The shares issuable upon exercise of the Public Warrants, Private Placement Warrants, or stock options will not impact the total dilutive weighted average shares outstanding unless and until the price of our common stock exceeds the respective strike price. If and when the price of our common stock exceeds the respective strike price of any of the warrants or stock options, we will include the dilutive effect of the additional shares that may be issued upon exercise of the warrants in total dilutive weighted average shares outstanding, which we calculate using the treasury stock method.
The table below illustrates the reconciliation of the earnings or loss and number of shares used in our calculation of basic earnings or loss per share attributable to common stockholders:
| | | | | | | | | | | | | | |
| Years Ended December 31, |
| | 2024 | | 2023 |
| | | | |
Net (loss) income attributable to common stockholders (for basic and diluted (loss) earnings per share) | | $ | (23,961,050) | | | $ | 9,516,626 | |
Weighted-average common shares outstanding for basic (loss) earnings per share | | 70,761,830 | | | 56,951,414 | |
Restricted stock units | | — | | 816,484 |
Weighted average common shares outstanding for diluted (loss) earnings per share | | 70,761,830 | | 57,767,898 |
(Loss) earnings per share: | | | | |
Basic (loss) earnings per share | | $ | (0.34) | | | $ | 0.17 | |
Diluted (loss) earnings per share | | (0.34) | | | 0.16 | |
22. SUBSEQUENT EVENTS
The Company evaluated subsequent events and transactions from the consolidated balance sheet date through the date at which the consolidated financial statements were issued.

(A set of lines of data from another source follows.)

Computed values

Calculations on dissociation of adsorbed Mo(CH2CCH2) into Mo* and CH2CCH2* on Mo(321) with harmonic transition-state theory on rev-vdW-DF2 (remark: this method missed its lab check on barriers) yield a log10 of the forward rate constant in s⁻¹ (200 °C) of 2.9, a log10 of the forward rate constant in s⁻¹ (300 °C) of 4.6, a log10 of the forward rate constant in s⁻¹ (400 °C) of 5.8 and a log10 of the backward rate constant in s⁻¹ (300 °C, per site at unit coverages) of 4.5.
Calculations on a C atom (bonded to O and 2 C, and to Si of the surface) of intact adsorbed acetone on clean NiSi(010) (Pnma setting, b the shortest axis) (θ = 0.89 nm⁻²) with r2SCAN on r2SCAN+rVV10 geometries (remark: the thin slab distorts; the surface is metastable, as it has a lower form) yield a Bader charge of C (ground state) of -0.07 e, a Bader charge of C (with the core hole, counting its charge) of -0.77 e and an adsorbate's gain of Bader electrons with the core hole (which overstates the charge transfer) of 0.50.
Calculations on a Ga atom (bonded to 4 O; 3.58 Å from the defect) at interstitial H (charge -1; as a hydroxyl; nearest metals Zn at 2.3 Å, Zn at 2.3 Å, Zn at 2.5 Å, In at 2.7 Å and In at 3.1 Å) in amorphous In-Ga-Zn oxide (In:Ga:Zn = 4:2:3) with r2SCAN (remark: such values missed their lab check; a learned potential made the glass; it may ionize in a larger cell; metals trap two of the electrons, and in HSE06 such forms are almost never as stable as charge +1; the sign means little, as η is near 1) yield a quadrupole coupling C_Q of ⁷¹Ga of 15.4 MHz and a field-gradient asymmetry η of 0.93.
With r2SCAN on r2SCAN+rVV10 geometries, we obtain for a C atom (in CH3; bonded to 3 H, and to Si of the surface) of reacted GaMe3 (split into C2H6Ga (on Si) and CH3 (on Si)) on hydrogen-passivated Si(100)-2×1 surface with a single H on every dimer atom (θ = 0.85 nm⁻²) (remark: other products may be lower) a Bader charge of C (ground state) of -0.73 e, a Bader charge of C (with the core hole, counting its charge) of -1.41 e and an adsorbate's gain of Bader electrons with the core hole (which overstates the charge transfer) of 0.30.
With HSE06, we obtain for boron on the nitrogen site in ordered Sc0.125Al0.875N in Cm, no. 8 (chemically ordered alloy, 2a site, 4 Al neighbors, mean bond length 1.94 Å, elemental reservoirs) (remark: not checked against measurements) a formation energy with Fermi level at valence band top (charge -2) of 12.50 eV.
With B2GP-PLYP-D3(BJ)//ωB97X-D3(BJ), we obtain for the gas-phase dissociative electron attachment e⁻ + Zn(EtCp)2 → Zn(EtCp) + EtCp⁻ (remark: not checked against measurements) a thermochemical threshold energy at 0 K of 0.88 eV.
With rev-vdW-DF2, we obtain for SiClF3 adsorbate on PtSi(011) with Si termination, indexed with axes b < a < c (remark: this method missed its lab check on binding energies) a harmonic free energy of adsorption at 10 Pa (200 °C) of 0.89 eV, a harmonic free energy of adsorption at 10 Pa (300 °C) of 1.12 eV and a harmonic free energy of adsorption at 10 Pa (400 °C) of 1.34 eV.
Calculations on BaAl2 in Fd-3m (r2SCAN structure) with r2SCAN yield a mean Fermi velocity of 7.28 ×10⁵ m/s.
With LDA, we obtain for the polar Pca2₁ phase of Hf0.5Zr0.5O2 with 6.25 cat.% Y and compensating vacancies on 1.56% of O sites ((111)-oriented film, ε = +1% (biaxial), one Hf15Zr15Y2O63 special quasirandom structure, monodomain, x1 along the long cell axis, x3 along P referenced to fluorite) (remark: not checked against measurements) an elastic constant C11 of 371 GPa, an elastic constant C22 of 385 GPa, an elastic constant C33 of 378 GPa, an elastic constant C23 of 129 GPa, an elastic constant C13 of 120 GPa and an elastic constant C12 of 150 GPa.
With ωB97M-V/SMD//B3LYP-D4 with no outer waters, we obtain for [Pd(NH3)3(H2O)]²⁺(aq) (square-planar coordination, spin singlet) an intrinsic atomic orbital charge on Pd of 0.92 e, a mean intrinsic atomic orbital charge per ammonia ligand of 0.30 e, an intrinsic atomic orbital charge on the water ligand of 0.18 e and an intrinsic atomic orbital charge on the most positive H of 0.447 e.
Calculations on H atom transfer from adsorbed SiHI to the Si-terminated (112) surface of tetragonal WSi2, leaving SiI* with r2SCAN+rVV10//rev-vdW-DF2 (remark: not checked against measurements) yield a reaction energy (each species adsorbed separately) of -0.23 eV.
Calculations on the gas-phase reaction Ta(NtBu)(NEtMe)3 + NH3 → Ta(NtBu)(NH2)(NEtMe)2 + HNEtMe with transition-state theory on ωB97M(2)//PBE0-D3(BJ) (remark: not checked against measurements; the barrier from the reactants' complex may be much higher) yield a log10 of the rate per molecule in s⁻¹ under 100 Pa of the co-reactant (200 °C) of -1.8, a log10 of the rate per molecule in s⁻¹ under 100 Pa of the co-reactant (300 °C) of -1.2 and a log10 of the rate per molecule in s⁻¹ under 100 Pa of the co-reactant (400 °C) of -0.7.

Conversion of Public Warrants—On February 24, 2025, the Company entered into warrant exchange agreements (each, an “Exchange Agreement”) with certain holders (the “Holders”) of its outstanding publicly traded warrants (the “Public Warrants”) to purchase shares of the Company’s common stock, par value $0.0001 per share. Pursuant to their respective Exchange Agreements, the Holders agreed to surrender an aggregate of 4,930,745 Public Warrants in exchange for an aggregate of 1,134,071 shares of newly issued Common Stock, representing a ratio of 0.23 shares per warrant.
Issuance of Preferred Stock—On March 18, 2025, the Company entered into an agreement pursuant to which the Company issued an aggregate of 5,000 shares of a newly created series of the Company’s preferred stock, par value $0.0001 per share, designated as the “Series A Convertible Preferred Stock,” in exchange for 400,000 Class A Interests of Dynasty Financial Holdings LLC.
Repayment of long-term debt, at fair value—The LMATTS 2024 note matured on December 31, 2024. In anticipation of the maturity date, the Company closed its S&P 500 option positions on the last trading day of December 2024. During the first week of January 2025, this debt of $11,229,560 was extinguished.
LMA Income Series II, LP and LMA Income Series II, GP LLC Secured Borrowing—Subsequent to year end, LMA Income Series II, GP, LLC through the LMA Income Series II, LP admitted additional limited partners into the fund. The additional limited partnership interests amounted to $15,939,871 as of March 27, 2025.